What you need to do:
Where does "film" appear in the data? Return each line that holds it.
Records to use Block Start
(100)-oriented NiTiBaAs2 surface (#119), film 8.0 angstroms in thickness by HSE → calculated band gap 0.00 eV
SrZnSb2 (I4/mmm), (100) surface, 6.5 Å film by GGA-PBEsol → calculated band gap 0.00 eV
ScTi2PtN (I4/mcm), (100) surface, 5.7 Å film by optB88-vdW (remark: doubtful: it includes the strain energy of another functional's geometry) → surface energy σ 2.10 J m-2
(10-11)-oriented ReSc6O12 surface (#148), film 11.7 angstroms in thickness by HISS (remark: doubtful: it includes the strain energy of another functional's geometry) → surface energy σ 1.48 J m-2
γ′-Ni3Al (Pm-3m), Pb substituting for Ni, 4.17% Pb by PBEsol+SOC → density of states within about 0.4 eV of the Fermi energy 0.949 states/eV per atom, total spin magnetic moment of the cell 0.942 μ_B, maximum site-projected spin moment 0.074 μ_B, largest single-atom μ_orb (magnitude) 0.006 μ_B
Mg2HfZn3 (P4/mmm), (110) surface, 8.9 Å film by mBEEF → density of states within about 0.2 eV of the Fermi energy 0.471 states/eV per atom
(001)-oriented Co2Fe surface (#12), film 11.9 angstroms in thickness by SOGGA (remark: doubtful: it includes the strain energy of another functional's geometry) → surface energy σ 3.17 J m-2
Pb5Cd2Se2Te5 (Cm), Sb substituting for Te (site 2 of 5), 1 in 15 by HSE (remark: doubtful: it includes the strain energy of another functional's geometry) → energy of substitution 1.50 eV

Calculated properties

S at the Σ5 (001) twist boundary in body-centred cubic Mo, most stable site, one solute atom per 0.99 nm² by DFT (r2SCAN) -> shortest S–Mo interatomic distance involving the solute 2.33 Å, Bader charge of solute S -1.25 e, S solute Voronoi volume 12.5 Å^3
IrIn₃ (Pnma), r2SCAN structure, axes c < a < b by DFT-PBEsol -> ρλ along the a axis at constant λ 21.6 ×10⁻¹⁶ Ω m², b-axis ρ₀λ figure of merit in the constant-mean-free-path approximation 20.6 ×10⁻¹⁶ Ω m², c-axis ρ₀λ figure of merit in the constant-mean-free-path approximation 20.2 ×10⁻¹⁶ Ω m², resistivity-mean free path product ρλ in the constant-λ approximation (from the orientationally averaged conductivity) 20.8 ×10⁻¹⁶ Ω m²
isolated neutral O–S diatomic system, lowest electronic state found, relative to the separate atoms by scalar-relativistic MP2 (remark: not checked against measurements) -> pair interaction energy at an interatomic distance of 0.1 Å 9595.0 eV, pair interaction energy at an interatomic distance of 0.125 Å 6741.4 eV, pair interaction energy at an interatomic distance of 0.15 Å 4987.9 eV, pair interaction energy at an interatomic distance of 0.2 Å 2990.7 eV, pair interaction energy at an interatomic distance of 0.25 Å 1903.8 eV, pair interaction energy at an interatomic distance of 0.3 Å 1259.5 eV
GaSb, gallium-site magnesium, charge -1 by DFT (r2SCAN) -> d_Mg–Sb (4 nearest Sb) 2.74 Å, longitudinal force constant ΦL(Mg–Sb) for the 4 Sb atoms nearest to Mg 4.6 eV/Å²
2H-WS2 (P63/mmc), interstitial Au by r2SCAN+rVV10 with HSE06 band edges (remark: a lower state may be missing; a charge may not be stable; such peaks were too low in GaN) -> free-to-bound emission peak (radiative hole capture, initial q = 0) 0.97 eV
amorphous HfO₂ film surface with an areal OH density of 6.7/nm², inhibitor layer of bis(dimethylamino)dimethylsilane (bound by SiMe2(NMe2)2 + H* → SiC4H12N* + C2H7N), 1.19 nm² cell by r2SCAN+rVV10 (remark: this method missed its lab check on layers' densities and losses; one patch of a glass that a learned potential made; sensitive to the site; the full layer is bonded otherwise than a lone molecule) -> reaction energy per added molecule from 0.8 to 1.7 per nm² -1.28 eV, reaction energy per added molecule from 1.7 to 2.5 per nm² -0.66 eV
gas-phase reaction HiPr-amd → CH3CH(CH3)NC(CH3)NC(CH3)CH3 + H2, HiPr-amd: N,N'-diisopropylacetamidine by ωB97M-V//PBE0-D3(BJ) in PySCF (remark: this method missed its lab check on main-group barriers) -> activation enthalpy at 298 K (one step) 229.2 kJ/mol
bare copper(111), reaction RuO4 → RuO3* + O* at a full inhibitor layer of CF3COOH (bound by CF3COOH → C2O2F3* + ½ H2; 6.1 per nm²), less one molecule per cell,, 1.48 nm² cell, gas at 10 Pa by transition-state theory on r2SCAN+rVV10 (remark: not checked against measurements; the inhibitors move aside, over an unknown barrier; with estimated vibrations) -> activation energy for reaction out of the adsorbed state from the Arrhenius equation at 250 °C 1.04 eV, log10 of the pre-exponential factor for the reaction from the adsorbed state in s⁻¹ at 250 °C 13.2, log10 of the first-order rate constant for reaction of the adsorbed species, in s⁻¹, at 250 °C 3.2, log10 of the reverse rate constant in s⁻¹ at 250 °C 9.0, log10 of the forward turnover frequency in s⁻¹ at 250 °C, neglecting the reverse reaction 3.1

compound; symmetry; system; functional; remark; result; expt.
monoclinic CoCrRhSe4; Cm, No. 8; spins up-up-down; r2SCAN; -; largest atomic spin magnetic moment 2.824 μ_B; -
hexagonal CsVCl3; P6_3/mmc, No. 194; +1.5% biaxial strain in the (0001) plane; AM05+U+SOC; doubtful; largest atomic spin magnetic moment 2.694 μ_B; unstrained CsVCl3 (CsNiCl3 type, P63/mmc): ordered moment = 1.9 μB (single crystal, for V, extrapolated to 0 K)
BiGa2FeO6; R3; on the lattice of BiIn2FeO6; r2SCANh; -; largest atomic spin magnetic moment 4.044 μ_B; -
cubic TiCo; Pm-3m, No. 221; -2.4% uniaxial strain along [111]; vdW-DF; doubtful; largest atomic spin magnetic moment 0.809 μ_B; -
orthorhombic Rb2FeSe2; Ibam, No. 72; -; HSE06; -; largest atomic spin magnetic moment 3.556 μ_B; -
triclinic C10H22MnN4O16P4; P-1, No. 2; at 5 GPa; HSE06; -; largest atomic spin magnetic moment 4.382 μ_B; -
rhombohedral CaSc2FeS6; R-3, No. 148; -; sX-LDA; -; largest atomic spin magnetic moment 4.248 μ_B; -
monoclinic Gd2Mn2O7; C2/m, No. 12; -3.6% uniaxial strain along [100], other dimensions held; HSE06; -; largest atomic spin magnetic moment 6.863 μ_B; -
trigonal CoP2O6; P-31m, No. 162; on the lattice of CoAs2O6; LAK; -; largest atomic spin magnetic moment 2.771 μ_B; -
MnO4; P2/m; spins alternating (010) planes; HSE06+D3(BJ); -; largest atomic spin magnetic moment 2.737 μ_B; -
TlMnF3; Pm-3m; +2% uniaxial strain along [001], other dimensions held; LDA+U; -; largest atomic spin magnetic moment 4.518 μ_B; unstrained TlMnF3 (Pm-3m): ordered moment = 4.9 μB (for Mn, neutron powder diffraction)
trigonal Ca3FeNb2O9; P-3m1, No. 164; -; sX-LDA; -; largest atomic spin magnetic moment 4.417 μ_B; -
C12H24MnN6O2S4; P21/c; -; optB88-vdW+U; -; largest atomic spin magnetic moment 4.588 μ_B; -
orthorhombic HfZrMoTiO8; P222, No. 16; -; vdW-DF-cx; -; largest atomic spin magnetic moment 1.475 μ_B; -
tetragonal YVNO; P4/mmm, No. 123; -; HSE06; -; largest atomic spin magnetic moment 2.520 μ_B; -
tetragonal Ba2FeTaO6; P4/mmm, No. 123; on the lattice of Sr2FeTaO6; HSE06; -; largest atomic spin magnetic moment 4.232 μ_B; -
monoclinic GdI3O9; P2_1/c, No. 14; -; revPBE0; -; largest atomic spin magnetic moment 6.842 μ_B; -
trigonal SrNi2O6; P-31m, No. 162; -; TM; -; largest atomic spin magnetic moment 0.234 μ_B; -
Ag3Mn3VSe8; R-3m; -; HSE06; -; largest atomic spin magnetic moment 4.136 μ_B; -
trigonal Gd2CN2O2; P-3m1, No. 164; -; vdW-DF2; -; largest atomic spin magnetic moment 6.753 μ_B; -
CrAlF6; Fm-3m; -; LDA; -; largest atomic spin magnetic moment 2.668 μ_B; -
Na2AuCoO4; Pm; at 6 GPa; vdW-DF-C09; -; largest atomic spin magnetic moment 1.477 μ_B; -
Rb2ReCl6; Fm-3m; on the lattice of K2ReCl6; r2SCAN; -; "largest atomic spin magnetic moment 2.479 μ_B; median energy of optical transitions 9.421 eV"; -
thortveitite-type Mn2As2O7; -; spins ferromagnetic; HSE06; -; largest atomic spin magnetic moment 4.609 μ_B; -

First-principles data

[r²SCAN molecular dynamics] Si0.5Ge0.5(100)-(2×1), with one H on each dimer atom, then modified (added HF: 2.4 per nm²), recoil ejection of SiF3 from the surface, kick along the outward normal to the group SiF3 as a whole, which has 1 Si-Ge bond to the surface and whose Si lies 1.01 Å below the highest atom, 1.22 nm² cell at 0 K (remark: not checked against measurements): outward kinetic energy left to the SiF3 once it has escaped (estimated after a recoil of 4.088 eV) = 0.15 eV, outward kinetic energy left to the SiF3 once it has escaped (estimated after a recoil of 4.441 eV) = 0.62 eV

DFT results

MACE-MPA-0+D3(BJ) (machine-learned potential) gives hexagonal BaSrMn2O6 (P-6m2) (remark: not the ground state; doubtful: the cell and its end members may not have kept one structure) a ΔE_mix vs. P63/mmc BaMnO3 and P63/mmc SrMnO3 of 15.01 meV per atom.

formula & space group & case & functional & remark & solution energy relative to the elemental solute [eV] & volume change [Å³ per solute atom] \\
\hline
cubic W & Pm3̄n & single titanium impurity atom & r²SCAN & it replaces W & -0.35 & -0.3 \\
Records to use Block End
Exercise answer:
(100)-oriented NiTiBaAs2 surface (#119), film 8.0 angstroms in thickness by HSE → calculated band gap 0.00 eV
SrZnSb2 (I4/mmm), (100) surface, 6.5 Å film by GGA-PBEsol → calculated band gap 0.00 eV
ScTi2PtN (I4/mcm), (100) surface, 5.7 Å film by optB88-vdW (remark: doubtful: it includes the strain energy of another functional's geometry) → surface energy σ 2.10 J m-2
(10-11)-oriented ReSc6O12 surface (#148), film 11.7 angstroms in thickness by HISS (remark: doubtful: it includes the strain energy of another functional's geometry) → surface energy σ 1.48 J m-2
Mg2HfZn3 (P4/mmm), (110) surface, 8.9 Å film by mBEEF → density of states within about 0.2 eV of the Fermi energy 0.471 states/eV per atom
(001)-oriented Co2Fe surface (#12), film 11.9 angstroms in thickness by SOGGA (remark: doubtful: it includes the strain energy of another functional's geometry) → surface energy σ 3.17 J m-2
amorphous HfO₂ film surface with an areal OH density of 6.7/nm², inhibitor layer of bis(dimethylamino)dimethylsilane (bound by SiMe2(NMe2)2 + H* → SiC4H12N* + C2H7N), 1.19 nm² cell by r2SCAN+rVV10 (remark: this method missed its lab check on layers' densities and losses; one patch of a glass that a learned potential made; sensitive to the site; the full layer is bonded otherwise than a lone molecule) -> reaction energy per added molecule from 0.8 to 1.7 per nm² -1.28 eV, reaction energy per added molecule from 1.7 to 2.5 per nm² -0.66 eV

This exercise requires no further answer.